The Toronto Maple Leafs have practically given Easton Cowan a 0% chance of making the opening night roster next season. Even with Mitch Marner gone, the additions up front have the forward corps completely jammed.
Dakota Joshua, Matias Maccelli, Nic Roy, and Michael Pezzetta are the new guys. Steven Lorentz will be back, and so will Scott Laughton. Even Nick Robertson should be back, barring a trade.
They’ve given Cowan no shot of making the team. He won’t play on the fourth line, and he won’t instantly be in the top-six. He’ll start the year in the AHL and could get a shot when an injury happens, but even that isn’t a guarantee.
For these reasons, now is the time for the Leafs to trade their No.1 prospect.
Peak value
Cowan was actually seen as a reach at the draft, but he’s proven the scouting team right so far. Cowan has been dominant in the OHL and is easily the Leafs’ top prospect, as he has been for two years. He’s one of the only Leafs forward prospects with actual pedigree.

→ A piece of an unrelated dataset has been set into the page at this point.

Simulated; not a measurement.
{"formula": "SiBCNH3Cl5", "space_group": "P2_1/m", "property": "electric field gradients and quadrupole couplings", "method": {"name": "r²SCAN+rVV10", "program": "dft", "known_error": "In our tests on 74 crystals, 83 quadrupole couplings of various elements lay typically 10% from the measured ones, and within 25% four times in five, though small ones can be far off."}, "notes": ["The gradients are for atoms at rest. Vzz is the tensor's principal value of largest size. A coupling is the size of eQVzz/h, for the isotope's tabulated quadrupole moment Q (Stone, IAEA, INDC(NDS)-0833, 2021). A site's number counts its element's sites in the structure's order.", "Our tests had no ²H, and no ¹⁴N in a molecule. Where water or a CH₃, NH₃ or NH₄ group turns, a measured coupling is an average, and can be far smaller.", "The remaining notes are on the crystal's structure and ground state.", "In a crystal of molecules, the gap in r²SCAN+rVV10 was typically 35 to 45% narrower than by G₀W₀ in our tests."], "caution": "Some of these results are doubtful; see the notes after them.", "structure": {"cell": {"a": 7.065, "b": 6.736, "c": 8.899, "beta": 94.73}, "sites": [["Si", "2e", 0.2201, 0.25, 0.1524], ["B", "2e", 0.0976, 0.25, 0.4361], ["C", "2e", 0.8428, 0.25, 0.2276], ["N", "2e", 0.048, 0.25, 0.2794], ["H", "2e", 0.8229, 0.25, 0.1052], ["H", "4f", 0.2248, 0.6183, 0.7301], ["Cl", "2e", 0.0999, 0.25, 0.9364], ["Cl", "2e", 0.3352, 0.25, 0.514], ["Cl", "2e", 0.919, 0.25, 0.5643], ["Cl", "4f", 0.3865, 0.0044, 0.1755]], "relaxed_in": "r²SCAN+rVV10", "starting_structure": "a measured one from the Crystallography Open Database"}, "values": {"sites": {"Si": {"Vzz_1e21_V_per_m2": -3.36, "asymmetry": 0.44}, "B": {"Vzz_1e21_V_per_m2": 2.09, "asymmetry": 0.87, "isotope": "11B", "quadrupole_coupling_size_MHz": 2.05, "highest_NQR_line_MHz": 1.15}, "C": {"Vzz_1e21_V_per_m2": 3.96, "asymmetry": 0.04}, "N": {"Vzz_1e21_V_per_m2": -5.25, "asymmetry": 0.82, "isotope": "14N", "quadrupole_coupling_size_MHz": 2.59, "highest_NQR_line_MHz": 2.48}, "H1": {"Vzz_1e21_V_per_m2": 2.77, "asymmetry": 0.1, "isotope": "2H", "quadrupole_coupling_size_MHz": 0.191, "highest_NQR_line_MHz": 0.148}, "H2": {"Vzz_1e21_V_per_m2": 2.75, "asymmetry": 0.08, "isotope": "2H", "quadrupole_coupling_size_MHz": 0.19, "highest_NQR_line_MHz": 0.146}, "Cl1": {"Vzz_1e21_V_per_m2": 20.0, "asymmetry": 0.0, "Vzz_axis": "towards a neighbouring Si", "isotope": "35Cl", "quadrupole_coupling_size_MHz": 39.5, "highest_NQR_line_MHz": 19.8}, "Cl2": {"Vzz_1e21_V_per_m2": 21.1, "asymmetry": 0.31, "Vzz_axis": "towards a neighbouring B", "isotope": "35Cl", "quadrupole_coupling_size_MHz": 41.6, "highest_NQR_line_MHz": 21.1}, "Cl3": {"Vzz_1e21_V_per_m2": 20.5, "asymmetry": 0.5, "Vzz_axis": "towards a neighbouring B", "isotope": "35Cl", "quadrupole_coupling_size_MHz": 40.5, "highest_NQR_line_MHz": 21.1}, "Cl4": {"Vzz_1e21_V_per_m2": 20.4, "asymmetry": 0.04, "Vzz_axis": "towards a neighbouring Si", "isotope": "35Cl", "quadrupole_coupling_size_MHz": 40.3, "highest_NQR_line_MHz": 20.2}}}, "ground_state": {"method": "r²SCAN+rVV10", "program": "dft", "energy_above_hull_meV_per_atom": 112, "magnetic_order": "none"}, "notes_on_the_results": {"notes": ["By Löwdin's projections, Cl2's p orbital along the axis of Vzz holds 1.48 electrons, and the two across it 1.88 each on average; Cl3's p orbital along the axis of Vzz holds 1.48 electrons, and the two across it 1.88 each on average; Cl4's p orbital along the axis of Vzz holds 1.55 electrons, and the two across it 1.90 each on average. These counts move charge from anions to cations, so they compare only between sites with like neighbours, and to about 0.03 electron. In our tests such counts followed large changes of a gradient, but not always those of about 10%.", "Where the asymmetry is near 1, Vzz's sign and axis say little."]}, "run_times": {"this_property": ["r²SCAN+rVV10 single point with electric field gradients (24 atoms, 96 k-points): 13 s on 16 vCPUs (AMD EPYC).", "r²SCAN+rVV10 single point (24 atoms, 96 k-points): 15 s on 16 vCPUs (AMD EPYC).", "Together these used 7.5 vCPU-minutes."]}}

His absolute peak value has likely already been reached. He would’ve been worth more last summer, coming off a 96-point campaign in his D+1. But he’s still worth a lot, especially after a dominant playoffs in 2024–25. Cowan is too good for the OHL and would’ve benefited from playing in the AHL last season.
No one knows how his rookie season as a pro will go. Cowan could be overmatched against grown men and take years to develop. But that won’t help the Leafs in any way, not during their Stanley Cup window with Auston Matthews under contract. Their only goal should be success now.

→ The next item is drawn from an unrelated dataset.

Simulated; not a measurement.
{"formula": "Li3P7", "space_group": "P2_12_12_1", "property": "Seebeck coefficient against doping and temperature", "of": {"carriers": "electrons"}, "method": {"name": "Boltzmann equation at a constant relaxation time, on r²SCAN's bands with spin–orbit coupling", "program": "The DFT code and BoltzTraP2 26.3.1", "known_error": "In our only tests with gaps over 1 eV in r²SCAN, on three oxides and TiCoSb, whose gaps reach 2.2 eV, it fell short of all 14 measured coefficients, typically by a third."}, "notes": ["BoltzTraP2 interpolated the bands from 108 k-points that symmetry leaves distinct, and misses further points near the edges by about 4 meV.", "Each mass is that of one parabolic band with as many electrons and the same conductivity or Seebeck coefficient.", "The values without an axis are for grains of all orientations side by side.", "While one sign of carrier conducts, the coefficient depends on how the relaxation time changes with energy, and not on its length. The second set of values has scattering in proportion to the density of states, which in doped crystals missed measurements by more, nearly always falling short, and sometimes had the wrong sign.", "The highest power factor is sought among the dopings of 10¹⁷ to 10²¹ per cm³ that give the coefficient the carriers' own sign, and leave the Fermi level within 0.5 eV of the gap.", "Doping only moves the Fermi level in the static crystal's bands, which is crude at 10²¹ per cm³. Phonon drag and polarons are left out, and whether the crystal can be so doped or so heated isn't calculated.", "The remaining notes are on the crystal's structure and ground state.", "The gap in r²SCAN is typically 20 to 30% too narrow, by our tests."], "values": {"net_doping_per_cm3": [1e+18, 1e+19, 1e+20, 1e+21], "seebeck_coefficient_microvolt_per_K": {"300 K": [-628, -432, -246, -93], "600 K": [-723, -525, -328, -139], "900 K": [-761, -563, -365, -169]}, "seebeck_coefficient_with_scattering_by_density_of_states_microvolt_per_K": {"300 K": [-524, -328, -145, -44], "600 K": [-647, -449, -256, -92], "900 K": [-709, -511, -315, -132]}, "seebeck_coefficient_by_axis_microvolt_per_K": {"a": {"300 K": [-631, -434, -251, -112], "600 K": [-737, -539, -342, -153], "900 K": [-773, -575, -376, -180]}, "b": {"300 K": [-609, -412, -225, -69], "600 K": [-698, -500, -303, -114], "900 K": [-739, -541, -343, -148]}, "c": {"300 K": [-655, -458, -268, -96], "600 K": [-733, -535, -337, -143], "900 K": [-767, -568, -370, -172]}}, "conductivity_over_relaxation_time_1e18_per_ohm_m_s": {"300 K": [0.019, 0.18, 1.7, 13], "600 K": [0.012, 0.12, 1.2, 9.7], "900 K": [0.0089, 0.089, 0.88, 7.6]}, "conductivity_over_relaxation_time_by_axis_1e18_per_ohm_m_s": {"a": {"300 K": [0.019, 0.19, 1.8, 14], "600 K": [0.014, 0.14, 1.3, 12], "900 K": [0.011, 0.11, 1.1, 9.4]}, "b": {"300 K": [0.022, 0.22, 2.0, 12], "600 K": [0.012, 0.12, 1.2, 8.4], "900 K": [0.0079, 0.079, 0.77, 6.2]}, "c": {"300 K": [0.014, 0.14, 1.4, 12], "600 K": [0.011, 0.11, 1.1, 9.0], "900 K": [0.0082, 0.082, 0.81, 7.1]}}, "fermi_level_above_the_conduction_band_bottom_eV": {"300 K": [-0.12, -0.06, 0.0, 0.1], "600 K": [-0.31, -0.2, -0.07, 0.07], "900 K": [-0.53, -0.35, -0.17, 0.02]}, "conductivity_mass_in_electron_masses": {"300 K": [1.5, 1.5, 1.6, 2.2], "600 K": [2.3, 2.3, 2.4, 2.9], "900 K": [3.2, 3.2, 3.2, 3.7]}, "seebeck_mass_in_electron_masses": {"300 K": [2.8, 2.9, 3.0, 3.3], "600 K": [3.0, 3.0, 3.0, 2.7], "900 K": [2.6, 2.6, 2.6, 2.4]}, "highest_power_factor_over_relaxation_time_1e10_W_per_m_K2_s": {"300 K": 14, "600 K": 20, "900 K": 22}, "doping_at_that_power_factor_per_cm3": {"300 K": 4e+20, "600 K": 6e+20, "900 K": 8e+20}, "seebeck_coefficient_at_that_power_factor_microvolt_per_K": {"300 K": -149, "600 K": -182, "900 K": -191}, "gap_of_these_bands_eV": 2.08}, "structure": {"cell": {"a": 7.625, "b": 9.831, "c": 10.536}, "sites": [["Li", "4a", 0.0703, 0.0255, 0.0147], ["Li", "4a", 0.0977, 0.801, 0.8093], ["Li", "4a", 0.1508, 0.6929, 0.3161], ["P", "4a", 0.0334, 0.9298, 0.2343], ["P", "4a", 0.0339, 0.9436, 0.566], ["P", "4a", 0.0945, 0.6334, 0.0048], ["P", "4a", 0.1265, 0.2816, 0.0046], ["P", "4a", 0.1366, 0.0483, 0.3882], ["P", "4a", 0.1841, 0.4287, 0.6178], ["P", "4a", 0.218, 0.3747, 0.1805]], "relaxed_in": "r²SCAN", "starting_structure": "a calculated one from the Materials Project"}, "ground_state": {"method": "r²SCAN", "program": "dft", "energy_above_hull_meV_per_atom": 3, "magnetic_order": "none"}, "notes_on_the_results": {"notes": ["The bands have a gap of 2.08 eV, against a gap of 2.08 eV without spin–orbit coupling.", "Within 0.3 eV of their bottom, the conduction bands have minima at a point near k = (0.38, 0, 0) (2 valleys), at the zone-boundary point k = (0.5, 0, 0) (one valley, in one spin–orbit branch, 0.05 eV higher), at the zone-boundary point k = (0, 0, 0.5) (one valley, 0.06 eV higher), at the zone-boundary point k = (0, 0.5, 0) (one valley, 0.09 eV higher) and further off at other points. Here k is in the reciprocal axes of the conventional cell. Valleys with a barrier of under 15 meV between them count as one. Where the coupling parts the spins, a valley that is named for a point may lie beside it."]}, "run_times": {"this_property": ["r²SCAN+SOC single point with band energies, 3 runs (40 atoms, 3×3×3 k-mesh): from 41 s (bands at 31 k-points) to 6.1 min (bands at 89 k-points) on 16 vCPUs, summing to 8.6 min.", "BoltzTraP2, band interpolation and Boltzmann transport (40 atoms, 56 bands, 108 irreducible k-points): 4 s on 4 vCPUs (AMD EPYC).", "BoltzTraP2, band interpolation and search for valleys (40 atoms, 56 bands, 108 irreducible k-points): 2 s on 4 vCPUs (AMD EPYC).", "Together these used 2.3 vCPU-hours."]}}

The chances of Cowan raising his value are super low. Unless he sets the AHL on fire, other teams aren’t going to covet him more than they do now. The most likely scenario is that he looks fine on the Marlies and looks overmatched if he gets called up. Other teams won’t like that!
The Leafs don’t have a roster spot for him and can’t afford for his value to drop. The time to trade him is now.
A clear need
Toronto would be fine to let Cowan take as long as he needs to develop if they didn’t have such a glaring hole on the roster: a top-six winger.
Maybe Cowan can be that one day, maybe not. But he can’t be that this year, and unfortunately, the Leafs don’t have time to let him grow. They need someone to play in the top-six, and Cowan is the easiest way, by far, to make that happen.
There are players out there. Jason Robertson, Rickard Rakell, Bryan Rust, Jordan Kyrou, just to name a few. Cowan can’t fetch one of these guys by himself—not many prospects in the whole league could—but he can be a headliner.
Brad Treliving hasn’t taken a big swing yet as the Leafs’ General Manager, but if he wants to (and he should), Cowan is the guy to move.
The Pittsburgh Penguins make the most sense. They have Rust and Rakell and are the only team in the league in a full-blown rebuild. Kyle Dubas might have some hard feelings for Toronto, but Brendan Shanahan is gone. If he and Treliving want to cook up a trade together, there’s plenty of reason it could happen.
A big risk
There’s no doubt trading Cowan is risky. There’s a chance he’s a top-six contributor making under $1M in just a couple of years, and it would suck for Toronto to miss out on that.
However, if the right trade presents itself, for one of the players listed earlier, Treliving must pull the trigger. Toronto isn’t in the business of development right now; they’re in the business of winning. Who knows how much longer their window will be open, but they have to take every chance they can to improve their NHL roster.
Cowan is a great prospect, and they’ve held on to him for a reason. But with such a clear path to improvement, one that Cowan can help with, Toronto should take every opportunity to improve. That means moving on from Cowan.